Where SAS Stores Files
On Linstat (and Slurm), SAS can put files in four types of storage:
- /ramdisk (WORK)
- /tmp
- network drives - /home, /project, or /researchdrive
- SASfiles
The SSCC plans to eliminate /ramdisk in favor of /tmp in January 2025
/ramdisk
Linstat allows programs to use up to 32GB of computer memory (RAM) as if it were disk space in a directory called /ramdisk
. This space is much faster than real disk space. SAS on Linstat is configured to use /ramdisk
as its default WORK library, where all temporary data sets are stored. Files in /ramdisk
that are not in use will be deleted after three hours.
/ramdisk
is shared with other users on the same server. To see how much space is currently available, use the df
command at a Linstat command line.
linstat> df -h /tmp
The result will typically look like:
Filesystem Size Used Avail Use% Mounted on
tmpfs 32G 0 32G 0% /ramdisk
/tmp
The /tmp
directory is a directory on each server’s local hard drive. On our current Linstat servers, this provides about the same access speed as /ramdisk
! Each Linstat has about 300GB of space in /tmp
. Like /ramdisk
, this is shared space. To see how much is actually available on the server you are using, use the df
command at a Linstat command line.
linstat> df -h /tmp
The result will typically look like:
Filesystem Size Used Avail Use% Mounted on
/dev/mapper/almalinux-_tmp 313G 41G 273G 13% /tmp
Use /tmp in addition to WORK
If you are running out of space using WORK, you can define a SAS library that accesses /tmp
. Either define a “permanent” (in SAS terms) library and use it instead of WORK, or redirect the WORK library itself.
libname t "/tmp";
A benefit if defining your own /tmp
library and using it in place of WORK is that SAS continues to use WORK for it’s own temporary files - you can effectively use the space in both locations.

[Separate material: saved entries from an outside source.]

C 0.618 10.014 5.776
C 8.721 10.748 5.783
Si 1.48 0.655 6.4
Si 9.574 1.395 6.389
Si 6.587 2.129 6.383
Si 3.607 2.875 6.382
Si 0.634 3.618 6.377
Si 8.727 4.386 6.402
Si 5.721 5.095 6.358
Si 2.742 5.828 6.384
Si -0.262 6.556 6.405
Si 7.888 7.286 6.398
Si 4.886 8.045 6.378
Si 1.899 8.778 6.392
Si 10.007 9.524 6.394
Si 7.016 10.259 6.401
Si 4.034 11.005 6.392
C 5.709 5.106 8.243
C 1.477 0.666 8.293
C 9.569 1.425 8.264
C 6.6 2.138 8.269
C 3.611 2.881 8.288
C 0.643 3.622 8.258
C 8.77 4.542 8.31
C 2.719 5.84 8.284
C -0.413 6.532 8.315
C 8.007 7.193 8.309
C 4.912 8.044 8.274
C 1.888 8.767 8.286
C 10.01 9.549 8.28
C 7.029 10.245 8.292
C 4.036 11.011 8.293
Si 7.005 3.897 8.844
C 9.159 6.118 8.841
Si 7.881 0.909 8.914
Si 4.887 1.654 8.942
Si 1.908 2.397 8.924
Si 10.037 3.157 8.859
Si 4.013 4.609 8.919
Si 0.994 5.343 8.912
Si 6.205 6.8 8.896
Si 3.191 7.551 8.916
Si 0.153 8.282 8.904
Si 8.325 9.004 8.908
Si 5.316 9.771 8.919
Si 2.322 10.511 8.915
Si -0.668 11.283 8.908
C 9.154 6.103 10.471
C 10.051 3.099 10.717
C 6.978 3.852 10.694
C 7.879 0.925 10.828
C 1.909 2.413 10.833
C 4.033 4.613 10.826
C 1.049 5.34 10.819
C 6.163 6.826 10.789
C 3.189 7.569 10.825
C 0.189 8.304 10.789
C 8.301 9.051 10.796
C 5.31 9.783 10.827
C 2.324 10.526 10.808
C -0.667 11.277 10.799
C 4.879 1.65 10.868
Si 8.731 4.37 11.058
Si -0.28 6.559 11.336
Si 7.894 7.289 11.332
Si 1.47 0.679 11.412
Si 9.593 1.43 11.448
Si 6.6 2.169 11.445
Si 5.765 5.09 11.395
Si 1.892 8.8 11.415
Si 10.013 9.548 11.396
Si 7.023 10.279 11.434
Si 3.603 2.902 11.498
Si 0.599 3.619 11.46
Si 2.76 5.843 11.451
Si 4.9 8.056 11.459
Si 4.02 10.998 11.474
C 8.742 4.375 12.795
C -0.304 6.535 13.25
C 7.908 7.266 13.247
C 1.476 0.672 13.275
C 5.81 5.078 13.278
C 1.873 8.791 13.298
C 10.014 9.565 13.269
C 7.02 10.279 13.328
C 9.582 1.459 13.428
C 6.619 2.18 13.381
C 0.561 3.626 13.415
C 2.773 5.854 13.363
C 4.915 8.05 13.407
C 4.019 10.977 13.403
C 3.579 2.916 13.469
Si 10.196 4.804 13.839
Si 7.632 5.449 13.79
Si 9.593 7.814 13.817
Si 8.356 2.892 13.859
Si 4.546 6.296 13.918
Si 1.399 7.063 13.874
Si 6.664 8.519 13.937
Si 0.615 10.041 13.889
Si 8.725 10.784 13.926
Si 6.171 0.428 13.957
Si 3.162 1.144 13.962
Si 0.221 1.875 13.985
Si 5.346 3.41 13.957
Si 2.243 4.19 14.042
Si 3.555 9.212 14.026
C 8.717 4.408 15.128
H 1.206 7.115 15.322
O 9.54 7.935 15.459
O 0.669 10.205 15.544
O 6.053 0.433 15.58
O 2.958 1.023 15.601
O 5.499 3.616 15.602
O 4.77 6.16 15.559
O 6.993 8.543 15.579
O 8.73 10.514 15.564
O 0.422 1.654 15.66
O 2.013 4.457 15.673
O 3.324 8.942 15.655
Si 8.49 8.994 16.109
Si 1.528 0.543 16.218
H 8.696 4.437 16.214
Si 5.182 4.912 16.515
Si 6.211 0.745 17.136
H 10.382 1.724 17.07
Si 2.402 5.128 17.097
O 2.43 6.746 17.094
Si 3.073 8.24 17.103
O 7.432 1.784 17.323
O 3.887 4.58 17.432
O 6.278 5.279 17.648
O 4.872 1.449 17.743
O 8.753 8.944 17.682
O 4.535 8.168 17.787
O 1.225 11.503 17.825
O 10.005 1.522 17.94
O 6.069 10.403 17.862
O 2.091 9.099 18.07
O 1.502 4.582 18.33
Si 8.6 2.147 18.379
O 8.723 3.769 18.516
Si 5.572 9.061 18.629
O 8.949 6.477 18.695
Si 8.39 7.985 18.924
Si 1.479 10.325 18.935
O 6.777 8.064 19.038
Si 4.553 2.211 19.141
Si 5.881 5.034 19.24
O 2.992 2.601 19.284
O 5.491 3.477 19.406
Si 8.7 5.072 19.48
O 0.064 10.019 19.643
Si 1.882 3.707 19.655
H 4.833 5.928 19.72
O 8.158 1.448 19.773
O 4.848 9.547 19.976
O 7.224 5.227 20.128
O 0.525 2.999 20.192
O 2.506 10.668 20.165
O 4.97 1.158 20.285
O 9.047 8.591 20.257
O 9.799 4.867 20.64
Si 4.059 10.761 20.673
Si 10.091 9.691 20.812
O 2.433 4.655 20.877
Si 8.662 1.164 21.279
Si -0.517 3.603 21.295
O 9.248 10.984 21.299
O 9.521 2.473 21.716
O 1.05 6.7 21.749
O -0.229 9.023 22.062
O 7.34 0.934 22.2
Si 1.655 5.253 22.181
O 4.525 10.664 22.218
O 0.413 4.218 22.489
Si 0.2 7.64 22.765
Si 5.616 11.529 23.075
O 9.97 6.801 23.2
O 2.535 5.513 23.505
O 5.202 1.579 23.811
O 1.156 7.927 24.038
O 8.851 4.466 24.083
O 4.112 3.709 24.212
O 9.75 2.035 24.31
O 5.074 6.005 24.298
O 3.937 8.201 24.269
O 6.67 8.262 24.269
O 2.38 10.13 24.326
O 8.702 10.387 24.32
O 6.16 10.664 24.305
O -0.004 11.251 24.331
O 2.616 1.594 24.359
Si 9.593 5.885 24.479
Si 3.681 5.182 24.62
Si 4.069 2.215 24.759
Si 5.319 7.524 24.829
Si 2.444 8.579 24.782
Si 7.315 9.68 24.845
Si 1.496 11.331 24.916
Si 9.629 11.634 24.896
Si 8.791 3.133 25.05
O 7.433 2.162 25.32
O -0.088 5.685 25.283
O 8.545 6.775 25.345
H 0.998 3.025 25.648
H 6.251 4.502 25.673
H -0.647 8.872 25.699
H 4.463 10.453 25.686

And of course you should not put SAS data in /tmp
that you expect to use in a later SAS session (it’s not really permanent, and you might be on a different server the next time you log in)!
If you use /tmp
for temporary data sets (without using it for the WORK library), please remember to delete those data sets with PROC DATASETS, e.g.
proc datasets lib=t;
delete mydata1 mydata2 mydata3;
run;
Use /tmp to replace WORK
If SAS does not have enough room in WORK for it’s own temporary files, then you must redirect WORK. (This often comes up when SORTing data - use TAGSORT.) You can redirect WORK by specifying a -WORK
option on the command line when working in batch mode:
linstat> sas -work '/tmp' myprog.sas &;
To redirect WORK with SAS Studio, place this option in a configuration file named sasv9.cfg
in your home directory. Your file will simply include the line
-work '/tmp'
Note there is no semi-colon. This file must have Unix line-feeds or SAS gives you a “kernel initialization” error. (Use VS Code or Notepad++ to create this file - the line-feed (CRLF or LF) option is in the bottom status bar.)
Network Disk Space
Permanent data sets are generally stored in network disk space, such as /home
, /project
, and /researchdrive
directories. Project and ResearchDrive directories can be very large (up to 25 TB) but they are much slower than /tmp
and /ramdisk
. You access these by defining and using LIBNAMEs.
SASfiles
SAS also has the ability to store a copy of a data set directly in computer memory. On Linstat there is up to 375GB of memory that SAS can use. This is useful in the case where your program will read the same large data set multiple times (for example, to use in multiple PROCs).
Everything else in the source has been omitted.